Once in prison the three robbers fell in with imprisoned IRA terrorists, who persuaded them to refuse legal representation and to signify their rejection of the legitimacy of British courts by turning their backs on the judge. All were sent to jail. Bourne adds that she and other members of the IRR “were to visit regularly” one of the prisoners over the next 12 years. Considering that the official aim of the IRR is to “improve” the relations between “different races and peoples”, it’s hard to see how supporting violent Black Power activists and continuing to defend them in print achieves that.
Today the IRR remains radical, calling for “divesting from immigration policing”. In practice this means “an end to laws that, in criminalising those who cross borders ‘illegally’, drive them [immigrants] into the arms of traffickers”. In addition, they call for “an end to the ‘culture of disbelief’” when it comes to asylum cases. The money saved from ending “militarised borders” meanwhile could be used to fund things like the search and rescue ship Iuventa (whose crew are facing 20 years in an Italian jail over claims they colluded with people traffickers to transport people from Libya). This effectively means open borders, asylum for anyone who claims it (even if their case is absurd or provably false), and government funding to facilitate mass migration. There is no suggestion that this should be decided democratically first.
How does the IRR work?
Examination of the IRR’s funds show that in the financial year ending on 31st March 2019, their income was £281,771. Of this, only about a sixth came from donations, with the majority being provided in the form of grants and income from their journal Race & Class. Most of the grant money was provided by the Open Society Foundation and the Joseph Rowntree Charitable Trust. Over £3,000 of income came from reclaimed gift aid; in others words, from public money. Race & Class earns most of its money from university subscriptions - only £1,190 a year if you want access to their full back catalogue - and is therefore also effectively subsidised by the taxpayer.

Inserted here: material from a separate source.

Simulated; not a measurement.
{"formula": "RhPdBi2", "space_group": "P-3m1", "property": "orbital make-up of the electronic states", "method": {"name": "r²SCAN, with Löwdin's projections of the states", "program": "our DFT code", "known_error": "In our tests on 61 crystals, our DFT code and VASP agreed within 0.05 eV on a centre and 1 point on a share nine times in ten, but another choice of orbitals often changes a share by 10 to 60% of itself, and typically moves a centre by 0.1 eV, or by 0.3 for an early metal's d and 0.7 for a metal's p."}, "notes": ["Our DFT code projects the states on free atoms' orbitals, made orthogonal by Löwdin's method, and our own script averages over energy, so counts and shares are approximate.", "A shell's centre is the mean energy of the middle 80% of its filled states, over all its element's atoms, and its marks are the means around their 10% and 90% points. Its count includes its share of the bonds, so a formally empty shell has one too.", "Energies are from the Fermi level, and states are counted down to −12 eV, or −17 for Bi 6s and Bi 6p. A shell may have gaps between its marks, so its centre is a mean and needn't be a level. Weight in a distant band can pull a mark far out, and the centre too.", "Densities of states are of both spins, and are converged to about 5%, except beside narrow peaks and in dips. Those at the Fermi level are averaged over about 0.1 eV, so beside a steep edge they take in its tail.", "The rest of the states lies in shells that aren't named, such as most elements' outer s, or in no orbital, as between the atoms. Most metals' empty p shells aren't projected on, so their neighbours' counts and shares take in part of that weight.", "These states are calculated without spin–orbit coupling, which would split Bi 6p."], "structure": {"cell": {"a": 4.222, "c": 5.662}, "sites": [["Rh", "1a", 0, 0, 0], ["Pd", "1b", 0, 0, 0.5], ["Bi", "2d", "1/3", "2/3", 0.2381]], "relaxed_in": "r²SCAN", "starting_structure": "a calculated one from the Open Quantum Materials Database"}, "values": {"filled_shells": {"Rh 4d": {"electrons_per_atom": 8.5, "centre_eV": -2.34, "lower_mark_eV": -4.4, "upper_mark_eV": -0.9}, "Pd 4d": {"electrons_per_atom": 9.3, "centre_eV": -3.21, "lower_mark_eV": -4.6, "upper_mark_eV": -1.6}, "Bi 6s": {"electrons_per_atom": 1.8, "centre_eV": -11.27, "lower_mark_eV": -12.3, "upper_mark_eV": -6.0}, "Bi 6p": {"electrons_per_atom": 3.1, "centre_eV": -3.44, "lower_mark_eV": -5.3, "upper_mark_eV": -0.7}}, "states_at_the_fermi_level_per_eV_per_atom": 0.57, "mean_states_per_eV_per_atom_in_ranges_from_the_fermi_level": {"−1.5 to 0 eV": 0.67, "−0.3 to 0 eV": 0.57, "0 to 0.3 eV": 0.55, "0 to 1.5 eV": 0.45}, "shares_at_the_fermi_level_percent": {"Bi 6p": 41, "Rh 4d": 31, "Pd 4d": 14, "Bi 6s": 7, "the rest": 6}, "states_at_the_fermi_level_per_eV_per_atom_of_its_element": {"Rh 4d": 0.72, "Pd 4d": 0.33, "Bi 6s": 0.084, "Bi 6p": 0.47}}, "ground_state": {"method": "r²SCAN", "program": "our DFT code", "energy_above_hull_meV_per_atom": 12, "magnetic_order": "none"}, "notes_on_the_results": {"notes": ["Within 1.5 eV of the Fermi level the density of states, per eV and atom and averaged over about 0.1 eV, is highest (1.66) at the lower end of that range. Within 1.5 eV of the Fermi level it is lowest (0.29) at +1.40 eV."]}, "run_times": {"this_property": ["Our DFT code, r²SCAN single point with density of states (4 atoms, 700 k-points, 3,888-point k-mesh for the density of states): 27 s on 4 vCPUs (AMD EPYC)."]}}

This money is then overwhelmingly spent on wages - £165,446 of the £240,284 spent in 2019 (not including a termination payment of £14,272, social security costs of £12,566, and pension costs of £4,626). No other costs reaches five figures, with the rest of the spending mostly on IT, venue hire, and legal costs.
Comment
When looking at how the IRR spends its money, it is clear that there is little grassroots demand for the IRR. Nor does it spend its income on directly helping others. Rather, it is the work of activists and academics, who use it to push a one-sided politics whilst flirting with violent political extremists and divisive rhetoric. All the while it is funded indirectly by the universities and directly by unaccountable foundations. It is time for the British state to look seriously at the laws governing charities, if they feel that it is somehow appropriate to brag about their connections to Pol Pot defenders and armed robbers.